Questions
I'm trying to visualize panel data on individuals that includes both a discrete or categorical choice and a continuous choice in each time period. One common example of this situation is customers purchasing a product/subscription and then choosing how frequently to use the product/service.
I would like to show "flows" across time periods weighted by the continuous variable in each time period -- some sort of cross between a weighted stacked bar chart and a sankey or alluvial diagram. Sankey and alluvial diagrams fundamentally represent flows between nodes, where each flow has a single magnitude. Instead, I would like to show "flows" representing a continuous choice that might have different values in different time periods, even for the same individual. The resulting diagram would look very similar to a sankey or alluvial plot, except that the alluvia or "flows" would gradually change widths between time periods. For example, suppose a customer buys the same subscription in two time periods, but uses it more frequently in the second period; that usage could be represented by a band or "flow" that increases in width from the first to the second time period.
- Does this chart type already exist anywhere? I was unable to find any examples in a fairly extensive search. If it doesn't exist, I hope that the value of such a chart type is clear and that someone will name and create it! :)
- How might such a graph be "hacked" in R using existing alluvial or sankey libraries? I imagine this is not trivial, since those chart types are defined by constant flows between nodes.
Example in R
I'll walk through an example using R to clarify the problem. Here's an example data set:
library(tidyr)
library(dplyr)
library(alluvial)
library(ggplot2)
library(forcats)
set.seed(42)
individual <- rep(LETTERS[1:10],each=2)
timeperiod <- paste0("time_",rep(1:2,10))
discretechoice <- factor(paste0("choice_",sample(letters[1:3],20, replace=T)))
continuouschoice <- ceiling(runif(20, 0, 100))
d <- data.frame(individual, timeperiod, discretechoice, continuouschoice)
I can visualize panel data for the discrete or categorical choice piece perfectly well. A stacked bar chart can be used to show how the number of individuals in each category changes over time. Alluvial or sankey diagrams can additionally show the individual movements that are causing changes in the category totals. For example:
# stacked bar diagram of discrete choice by individual
g <- ggplot(data=d,aes(timeperiod,fill=fct_rev(discretechoice)))

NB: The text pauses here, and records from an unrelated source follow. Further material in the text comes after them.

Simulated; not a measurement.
{"formula": "AgRhSnS4", "space_group": "Imma", "property": "electronic permittivity and Born charges", "method": {"name": "HSE06 perturbation theory, with the ions held, on the structure from r²SCAN", "program": "dft", "known_error": "In our tests of HSE06 on 19 crystals without moments, the electronic permittivity was typically 2% from the measured one, and at worst 35% too low."}, "notes": ["The indices and the reflectance, at normal incidence, hold well below the gap and above the vibrations, and the polarisability is by Clausius and Mossotti's relation. A single permittivity is a mean over directions, and the single index and the reflectance follow from the mean electronic permittivity. The principal indices are listed lowest first, and the birefringence is their spread.", "Tensors have x along a and y in the plane of a and b, and a Born tensor is that of the atom at its site's listed position, with a row for each direction of the field. An element's sites are numbered in the structure's order.", "The structure's stability wasn't tested in HSE06.", "The values leave out spin–orbit coupling.", "The remaining notes are on the crystal's structure and ground state.", "r²SCAN puts Cu's and Ag's filled d levels too high, so such a compound's gap is typically 0.6 to 1.1 eV too narrow, and can close."], "caution": "Some of these results are doubtful; see the notes after them.", "structure": {"cell": {"a": 7.308, "b": 7.472, "c": 10.41}, "sites": [["Ag", "4e", 0, 0.25, 0.6405], ["Rh", "4c", 0.25, 0.25, 0.25], ["Sn", "4a", 0, 0, 0], ["S", "8h", 0, 0.041, 0.2434], ["S", "8i", 0.242, 0.25, 0.0204]], "relaxed_in": "r²SCAN", "starting_structure": "a guess, made by putting other elements into another crystal's structure, and relaxing or resizing it with learned potentials"}, "values": {"electronic_permittivity": 8.54, "refractive_index": 2.92, "principal_refractive_indices": [2.856, 2.929, 2.979], "birefringence": 0.123, "reflectance_below_the_gap": 0.24, "electronic_polarisability_Å3_per_formula_unit": 24.3, "electronic_permittivity_tensor": [[8.88, 0, 0], [0, 8.16, 0], [0, 0, 8.58]], "born_charges_e": [{"site": "Ag", "mean": 0.89, "tensor": [[0.65, 0, 0], [0, 1.04, 0], [0, 0, 0.98]]}, {"site": "Rh", "mean": 0.34, "tensor": [[1.6, 0, 0.24], [0, -0.43, 0], [0.19, 0, -0.15]]}, {"site": "Sn", "mean": 4.0, "tensor": [[3.31, 0, 0], [0, 4.9, 1.82], [0, 2.02, 3.77]]}, {"site": "S1", "mean": -1.04, "tensor": [[-1.56, 0, 0], [0, -1.02, -0.23], [0, -0.46, -0.54]]}, {"site": "S2", "mean": -1.57, "tensor": [[-1.22, 0, -0.12], [0, -1.73, 0], [-0.04, 0, -1.76]]}]}, "ground_state": {"method": "r²SCAN", "program": "dft", "energy_above_hull_meV_per_atom": 0, "magnetic_order": "none"}, "notes_on_the_results": {"notes": ["The DFT code puts the error of ε∞ from its k-points at 0.11, or 1.3% of its mean, which is within the 5% that we allow.", "Where the gap without exact exchange is narrow or closed, as it is here, HSE06's electronic permittivity can be far off."]}, "run_times": {"this_property": ["HSE06 single point (14 atoms, 3×3×3 k-mesh): 17 s on 16 vCPUs (AMD EPYC).", "HSE06 DFPT permittivity and Born charges with their ground state (14 atoms, 3×3×3 k-mesh, 6×6×6 k-mesh for the field's response in a reduced basis, 2×2×2 k-mesh for the exact exchange in that response): 20 min on 32 vCPUs (AMD EPYC).", "Together these used 11 vCPU-hours."]}}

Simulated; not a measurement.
{"formula": "InCm2SbO7", "space_group": "Imma", "property": "effective masses", "method": {"name": "r²SCAN without spin–orbit coupling or phonons, as the bare bands' conductivity masses, averaged over each edge's carriers at 300 K", "program": "The DFT code and BoltzTraP2 26.3.1", "known_error": "We have no test on magnets or on f bands, whose masses depend strongly on the functional."}, "notes": ["A carrier's mass is the harmonic mean over directions.", "The distance to the next band is the least at one k-point, among the states within 0.1 eV of the edge.", "A density-of-states mass is that of one band with both spins which would hold as many carriers.", "The moments are held in their order, which a real crystal may have lost at 300 K. Another order, even of nearly the same energy, can halve or double a heavy mass.", "In reality an actinide's 5f bands are much changed by spin–orbit coupling and by correlation, which are left out, so the figures for any edge that is made of them are only a rough guide.", "Coordinates of k are in the reciprocal axes of the conventional cell.", "The remaining notes are on the crystal's structure and ground state.", "Nearly all the compounds of Cm from which the hull is built are copies of like elements' compounds, so a missing competing phase is likelier than usual.", "The gap of an oxide of Zn, Cd, In or tetravalent Sn in r²SCAN is often half the real one.", "With spin–orbit coupling a gap in r²SCAN is usually too narrow, so it needn't be nearer the real one than the gap without.", "r²SCAN can choose the wrong magnetic order, or give one to a crystal that really has none."], "structure": {"cell": {"a": 7.428, "b": 7.583, "c": 10.604}, "sites": [["In", "4c", 0.25, 0.25, 0.25], ["Cm", "4a", 0, 0, 0], ["Cm", "4d", 0.25, 0.25, 0.75], ["Sb", "4b", 0, 0, 0.5], ["O", "4e", 0, 0.25, 0.1504], ["O", "4e", 0, 0.25, 0.5649], ["O", "4e", 0, 0.25, 0.8724], ["O", "16j", 0.1967, 0.0277, 0.376]], "relaxed_in": "r²SCAN", "starting_structure": "a guess, made by putting other elements into another crystal's structure, with its cell estimated from like compounds, by learned potentials and a fit to DFT's volumes"}, "values": {"electron_mass_mₑ": 0.33, "electron_masses_by_direction_mₑ": {"along b": 0.32, "along c": 0.33, "along a": 0.34}, "electron_density_of_states_mass_mₑ": 0.31, "effective_density_of_conduction_states_at_300_K_per_cm3": 4.4e+18, "conduction_bottom_at": "Γ", "distance_to_the_next_conduction_band_of_its_spin_eV": 1.47, "distance_to_the_conduction_bottom_of_the_other_spin_eV": 0.0, "hole_mass_mₑ": 2.8, "hole_masses_by_direction_mₑ": {"along a": 1.3, "along b": 5.8, "along c": 8.6}, "hole_density_of_states_mass_mₑ": 5.0, "effective_density_of_valence_states_at_300_K_per_cm3": 2.8e+20, "valence_top_at": "near k = (0.62, 0, 0)", "distance_to_the_next_valence_band_of_its_spin_eV": 0.0, "distance_to_the_valence_top_of_the_other_spin_eV": 0.02}, "ground_state": {"method": "r²SCAN", "program": "dft", "energy_above_hull_meV_per_atom": 0, "magnetic_order": "ferrimagnetic"}, "notes_on_the_results": {"notes": ["The remaining notes are on the crystal's structure and ground state.", "Its opposed Cm moments are equal, as in an antiferromagnet, and it counts as ferrimagnetic only because no symmetry relates their sites."]}, "run_times": {"this_property": ["r²SCAN single point with band energies, 7 runs (22 atoms, 5×5×5 k-mesh, spin-polarised): from 23 s (bands at 60 k-points) to 3.4 min (bands at 320 k-points) on 16 vCPUs, summing to 11 min.", "BoltzTraP2, band interpolation and Boltzmann transport (22 atoms, 8 bands, 557 irreducible k-points): 19 s on 4 vCPUs (AMD EPYC).", "Together these used 3.1 vCPU-hours."]}}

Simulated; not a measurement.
{"formula": "YCu3(OH)6Cl3", "space_group": "P-3m1", "property": "electronic permittivity and Born charges", "method": {"name": "HSE06 perturbation theory, with the ions held, on the structure from r²SCAN, in its magnetic order and averaged over that order's domains", "program": "dft", "known_error": "In our tests of HSE06 on 15 magnetic insulators, beside four in which it gave no value or didn't finish, the electronic permittivity was typically 6% from the measured one, and no crystal's mean error was much over 10%, except in two compounds of Eu, whose values were 20 and 51% too high, but no tested crystal was molecular or hydrogen-bonded."}, "notes": ["The indices and the reflectance, at normal incidence, hold well below the gap and above the vibrations, and the polarisability is by Clausius and Mossotti's relation. A single permittivity is a mean over directions, and the single index and the reflectance follow from the mean electronic permittivity. The principal indices are listed lowest first, and the birefringence is their spread.", "Tensors have x along a and y in the plane of a and b, and a Born tensor is that of the atom at its site's listed position, with a row for each direction of the field. An element's sites are numbered in the structure's order.", "The structure's stability wasn't tested in HSE06.", "The remaining notes are on the crystal's structure and ground state.", "r²SCAN can choose the wrong magnetic order, or give one to a crystal that really has none."], "caution": "The crystal's structure or ground state is in some doubt; see the notes after the results.", "structure": {"cell": {"a": 6.765, "c": 5.587}, "sites": [["Y", "1a", 0, 0, 0], ["Cu", "3e", 0.5, 0, 0], ["O", "6i", 0.1915, 0.8085, 0.1321], ["H", "6i", 0.2071, 0.7929, 0.3037], ["Cl", "1b", 0, 0, 0.5], ["Cl", "2d", "1/3", "2/3", 0.6286]], "relaxed_in": "r²SCAN", "starting_structure": "a calculated one from the Open Quantum Materials Database"}, "values": {"electronic_permittivity": 3.25, "refractive_index": 1.8, "principal_refractive_indices": [1.8, 1.8, 1.81], "birefringence": 0.01, "reflectance_below_the_gap": 0.082, "electronic_polarisability_Å3_per_formula_unit": 22.7, "electronic_permittivity_tensor": [[3.24, 0, 0], [0, 3.24, 0], [0, 0, 3.28]], "born_charges_e": [{"site": "Y", "mean": 3.94, "tensor": [[3.89, 0, 0], [0, 3.89, 0], [0, 0, 4.03]]}, {"site": "Cu", "mean": 2.04, "tensor": [[2.15, 0, 0], [0, 2.24, -0.23], [0, -0.04, 1.74]]}, {"site": "O", "mean": -1.56, "tensor": [[-1.6, -0.04, -0.04], [-0.04, -1.65, 0.02], [-0.01, 0.01, -1.43]]}, {"site": "H", "mean": 0.54, "tensor": [[0.49, -0.14, 0.18], [-0.14, 0.33, -0.1], [0.18, -0.11, 0.81]]}, {"site": "Cl1", "mean": -1.29, "tensor": [[-0.83, 0, 0], [0, -0.83, 0], [0, 0, -2.2]]}, {"site": "Cl2", "mean": -1.34, "tensor": [[-1.18, 0, 0], [0, -1.18, 0], [0, 0, -1.68]]}]}, "ground_state": {"method": "r²SCAN", "program": "dft", "energy_above_hull_meV_per_atom": 0, "magnetic_order": "antiferromagnetic"}, "notes_on_the_results": {"notes": ["The remaining notes are on the crystal's structure and ground state.", "A non-collinear magnetic order, of which none was calculated, is likely to be lower.", "In its magnetic order, a distortion shifts atoms by up to 0.03 Å, which is averaged out in the structure that is given.", "Without a U, the gap in r²SCAN of a compound with moments on an open d shell can be several times too narrow."]}, "run_times": {"this_property": ["HSE06 single point (38 atoms, 16 k-points, spin-polarised): 2.1 min on 16 vCPUs (Intel Xeon).", "HSE06 DFPT permittivity and Born charges with their ground state (38 atoms, 16 k-points, further k-points of its own for the field's response, spin-polarised): 27 min on 32 vCPUs (Intel Xeon).", "Together these used 15 vCPU-hours."]}}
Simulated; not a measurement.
{"formula": "BaAl2SiS6", "space_group": "P1", "property": "electronic permittivity and Born charges", "method": {"name": "HSE06 perturbation theory, with the ions held, on the structure from r²SCAN", "program": "dft", "known_error": "In our tests of HSE06 on 19 crystals without moments, the electronic permittivity was typically 2% from the measured one, and at worst 35% too low."}, "notes": ["The indices and the reflectance, at normal incidence, hold well below the gap and above the vibrations, and the polarisability is by Clausius and Mossotti's relation. A single permittivity is a mean over directions, and the single index and the reflectance follow from the mean electronic permittivity. The principal indices are listed lowest first, and the birefringence is their spread.", "Tensors have x along a and y in the plane of a and b, and a Born tensor is that of the atom at its site's listed position, with a row for each direction of the field. An element's sites are numbered in the structure's order.", "The structure's stability wasn't tested in HSE06.", "The remaining notes are on the crystal's structure and ground state.", "The gap in r²SCAN is typically 20 to 30% too narrow, by our tests."], "values": {"electronic_permittivity": 4.56, "refractive_index": 2.14, "principal_refractive_indices": [2.111, 2.134, 2.162], "birefringence": 0.051, "reflectance_below_the_gap": 0.131, "electronic_polarisability_Å3_per_formula_unit": 30.0, "electronic_permittivity_tensor": [[4.57, 0.02, 0.06], [0.02, 4.58, 0.08], [0.06, 0.08, 4.53]], "born_charges_e": [{"site": "Ba", "mean": 2.97, "tensor": [[2.99, 0.04, 0.15], [-0.04, 2.94, 0.09], [0.09, 0.03, 2.98]]}, {"site": "Al1", "mean": 2.5, "tensor": [[2.28, -0.05, -0.02], [0.31, 2.86, 0.4], [-0.03, -0.44, 2.36]]}, {"site": "Al2", "mean": 2.54, "tensor": [[2.52, -0.24, -0.44], [0.19, 2.28, -0.16], [0.22, 0.41, 2.83]]}, {"site": "Si", "mean": 2.69, "tensor": [[2.95, 0.29, 0.48], [-0.38, 2.62, -0.17], [-0.07, 0.18, 2.5]]}, {"site": "S1", "mean": -1.78, "tensor": [[-2.14, -0.5, -0.33], [-0.42, -1.61, -0.21], [-0.4, -0.32, -1.58]]}, {"site": "S2", "mean": -1.76, "tensor": [[-1.34, -0.01, -0.19], [0.09, -2.29, -0.47], [-0.09, -0.41, -1.65]]}, {"site": "S3", "mean": -1.72, "tensor": [[-1.55, 0.36, -0.08], [0.37, -2.04, 0.38], [-0.03, 0.39, -1.56]]}, {"site": "S4", "mean": -1.92, "tensor": [[-1.63, -0.14, -0.13], [-0.26, -1.56, -0.24], [-0.28, -0.16, -2.56]]}, {"site": "S5", "mean": -1.69, "tensor": [[-2.33, 0.32, 0.31], [0.28, -1.37, -0.05], [0.31, -0.13, -1.37]]}, {"site": "S6", "mean": -1.84, "tensor": [[-1.77, -0.06, 0.24], [-0.14, -1.81, 0.42], [0.25, 0.46, -1.95]]}]}, "structure": {"cell": {"a": 6.157, "b": 6.241, "c": 6.398, "alpha": 99.28, "beta": 103.82, "gamma": 98.17}, "sites": [["Ba", "1a", 0, 0, 0], ["Al", "1a", 0.5247, 0.3865, 0.8238], ["Al", "1a", 0.7869, 0.5255, 0.4163], ["Si", "1a", 0.3699, 0.8133, 0.556], ["S", "1a", 0.1092, 0.5936, 0.2998], ["S", "1a", 0.2458, 0.1172, 0.5817], ["S", "1a", 0.4219, 0.7231, 0.8681], ["S", "1a", 0.5653, 0.2629, 0.1372], ["S", "1a", 0.6788, 0.858, 0.4637], ["S", "1a", 0.8582, 0.4332, 0.7454]], "relaxed_in": "r²SCAN", "starting_structure": "a guess, made by putting other elements into another crystal's structure, and relaxing or resizing it with learned potentials"}, "ground_state": {"method": "r²SCAN", "program": "dft", "energy_above_hull_meV_per_atom": 0, "magnetic_order": "none"}, "run_times": {"this_property": ["HSE06 single point (10 atoms, 18 k-points): 9 s on 16 vCPUs (AMD EPYC).", "HSE06 DFPT permittivity and Born charges with their ground state (10 atoms, 18 k-points, further k-points of its own for the field's response): 41 s on 16 vCPUs (AMD EPYC).", "Together these used 13 vCPU-minutes."]}}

g + geom_bar(position="stack") + guides(fill=guide_legend(title=NULL))
# alluvial diagram of discrete choice by individual
d_alluvial <- d %>%
select(individual,timeperiod,discretechoice) %>%
spread(timeperiod,discretechoice) %>%
group_by(time_1,time_2) %>%
summarize(count=n()) %>%
ungroup()
alluvial(select(d_alluvial,-count),freq=d_alluvial$count)
I can also look at the continuous choice totals by category and across time periods by weighting the stacked bar chart.
# stacked bar diagram of discrete choice, weighting by continuous choice
g + geom_bar(position="stack",aes(weight=continuouschoice))
However, I cannot add any kind of individual "flows" across time periods to this weighted stacked bar chart. Those "flows" would have a different width in time period 1 than in time period 2, so they would need to be shown as gradually changing widths between the time periods. Sankey and alluvial diagrams, by contrast, have a single magnitude or width for each flow.